Respondent Paul Somers alleges that petitioner Digital Realty Trust, Inc. (Digital Realty) terminated his employment shortly after he reported to senior management suspected securities-law violations by the company. Somers filed suit, alleging, inter alia, a claim of whistleblower retaliation under Dodd-Frank. Digital Realty moved to dismiss that claim on the ground that Somers was not a whistleblower under §78u–6(h) because he did not alert the SEC prior to his termination. The District Court denied the motion, and the Ninth Circuit affirmed. The Court of Appeals concluded that §78u–6(h) does not necessitate recourse to the SEC prior to gaining “whistleblower” status, and it accorded deference to the SEC’s regulation under Chevron U. S. A. Inc. v. Natural Resources Defense Council, Inc., 467 U. S. 837.
Held: Dodd-Frank’s anti-retaliation provision does not extend to an individual, like Somers, who has not reported a violation of the securities laws to the SEC. Pp. 9–19.
(a) A statute’s explicit definition must be followed, even if it varies from a term’s ordinary meaning. , 553 U. S. 124, 130. Section 78u–6(a) instructs that the statute’s definition of “whistleblower” “shall apply” “[i]n this section,” that is, throughout §78u–6. The Court must therefore interpret the term “whistleblower” in §78u–6(h), the anti-retaliation provision, in accordance with that definition.
The whistleblower definition operates in conjunction with the three clauses of §78u–6(h)(1)(A) to spell out the provision’s scope.

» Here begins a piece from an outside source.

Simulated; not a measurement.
{"formula": "C19H24Cl2N2O9", "space_group": "P1", "property": "band gap", "method": {"name": "HSE06, without phonons or spin–orbit coupling, but for the values that name the coupling", "program": "dft", "known_error": ""}, "notes": ["Coordinates of k are in the reciprocal axes of the conventional cell."], "structure": {"cell": {"a": 6.326, "b": 7.658, "c": 11.16, "alpha": 88.3, "beta": 76.46, "gamma": 83.81}, "sites": [["C", "1a", 0, 0, 0], ["C", "1a", -0.0044, 0.1447, 0.9224], ["C", "1a", 0.0781, 0.0919, 0.4878], ["C", "1a", 0.2319, 0.9988, 0.4057], ["C", "1a", 0.3636, 0.6786, 0.3595], ["C", "1a", 0.3694, 0.8409, 0.4375], ["C", "1a", 0.4469, 0.7851, 0.8259], ["C", "1a", 0.446, 0.9384, 0.7531], ["C", "1a", 0.581, 0.7599, 0.9066], ["C", "1a", 0.5825, 0.0641, 0.7591], ["C", "1a", 0.611, 0.8739, 0.4214], ["C", "1a", 0.6658, 0.7793, 0.2034], ["C", "1a", 0.7132, 0.9183, 0.2871], ["C", "1a", 0.7227, 0.8861, 0.9169], ["C", "1a", 0.7225, 0.0373, 0.84], ["C", "1a", 0.7375, 0.5602, 0.3665], ["C", "1a", 0.7351, 0.7062, 0.4583], ["C", "1a", 0.8567, 0.7245, 0.0933], ["C", "1a", 0.863, 0.872, 0.9996], ["H", "1a", -0.0116, 0.2099, 0.4617], ["H", "1a", 0.038, 0.0533, 0.5842], ["H", "1a", 0.112, 0.9898, 0.0601], ["H", "1a", 0.0967, 0.2505, 0.9202], ["H", "1a", 0.1455, 0.6013, 0.083], ["H", "1a", 0.2652, 0.0402, 0.3096], ["H", "1a", 0.2572, 0.7044, 0.2955], ["H", "1a", 0.3133, 0.5663, 0.4173], ["H", "1a", 0.3058, 0.8068, 0.5338], ["H", "1a", 0.34, 0.6864, 0.8191], ["H", "1a", 0.3351, 0.9574, 0.692], ["H", "1a", 0.5251, 0.8272, 0.166], ["H", "1a", 0.58, 0.6403, 0.9608], ["H", "1a", 0.5829, 0.5226, 0.2261], ["H", "1a", 0.5822, 0.1835, 0.7042], ["H", "1a", 0.6209, 0.982, 0.4809], ["H", "1a", 0.6485, 0.0477, 0.2605], ["H", "1a", 0.6583, 0.6666, 0.5517], ["H", "1a", 0.6717, 0.4431, 0.412], ["H", "1a", 0.8249, 0.6045, 0.0528], ["H", "1a", 0.8594, 0.2689, 0.7904], ["H", "1a", 0.8892, 0.919, 0.2758], ["H", "1a", 0.8985, 0.5238, 0.3077], ["H", "1a", 0.9016, 0.7305, 0.4586], ["O", "1a", 0.0064, 0.7233, 0.6738], ["O", "1a", 0.0538, 0.6955, 0.1328], ["O", "1a", 0.0437, 0.5206, 0.8342], ["O", "1a", 0.2583, 0.3579, 0.2326], ["O", "1a", 0.2685, 0.4742, 0.6333], ["O", "1a", 0.3137, 0.4037, 0.0166], ["O", "1a", 0.4064, 0.1224, 0.0943], ["O", "1a", 0.6169, 0.3553, 0.1088], ["O", "1a", 0.8897, 0.439, 0.6733], ["N", "1a", 0.5893, 0.6244, 0.2832], ["N", "1a", 0.8601, 0.1602, 0.8473], ["Cl", "1a", 0.0538, 0.5406, 0.7031], ["Cl", "1a", 0.3967, 0.3083, 0.1138]], "relaxed_in": "r²SCAN+rVV10", "starting_structure": "a measured one from the Crystallography Open Database"}, "values": {"band_gap_eV": 3.76, "gap_type": "indirect", "valence_top_at": "zone-boundary point k = (0.5, 0, 0.5)", "conduction_bottom_at": "zone-boundary point k = (0, 0.5, 0.5)", "least_direct_gap_eV": 3.93, "least_direct_gap_at": "zone-boundary point k = (0, 0.5, 0.5)", "band_gap_with_spin_orbit_eV": 3.76}, "ground_state": {"method": "r²SCAN+rVV10", "program": "dft", "energy_above_hull_meV_per_atom": 503, "band_gap_eV": 3.01, "magnetic_order": "none"}, "notes_on_the_results": {"notes": ["Spin–orbit coupling doesn't change the gap in r²SCAN on this structure, and so is taken not to change HSE06's.", "The remaining notes are on the crystal's structure and ground state.", "Its volume ends 7% smaller than in the measured structure from which it began. The calculation leaves out thermal and zero-point expansion."]}, "run_times": {"this_property": ["HSE06 single point with band energies (56 atoms, 12 k-points, bands at 7 k-points): 45 s on 16 vCPUs (AMD EPYC).", "r²SCAN single point, 2 runs (56 atoms): 12 s (24 k-points) and 25 s (84 k-points) on 16 vCPUs (AMD EPYC).", "r²SCAN single point with band energies, 2 runs (56 atoms, 24 k-points): 52 s (bands at 78 k-points) and 1.7 min (bands at 105 k-points) on 16 vCPUs (Intel Xeon).", "r²SCAN+SOC single point with band energies (56 atoms, 24 k-points, with a search for the band edges over many further k-points): 1.8 min on 16 vCPUs (AMD EPYC).", "Together these used 91 vCPU-minutes.", "Of these, the runs added for a study of the band edges with spin–orbit coupling (methods run: r²SCAN, r²SCAN+SOC) used 79 vCPU-minutes.", "A calculation may also rest on runs that weren't added for it."]}}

The definition first describes who is eligible for protection—namely, a “whistleblower” who provides pertinent information “to the Commission.” §78u–6(a)(6). The three clauses then describe what conduct, when engaged in by a “whistleblower,” is shielded from employment discrimination. An individual who meets both measures may invoke Dodd-Frank’s protections. But an individual who falls outside the protected category of “whistleblowers” is ineligible to seek redress under the statute, regardless of the conduct in which that individual engages. This reading is reinforced by another whistleblower protection provision in Dodd-Frank, see 12 U. S. C. §5567(b), which imposes no requirement that information be conveyed to a government agency. Pp. 9–11.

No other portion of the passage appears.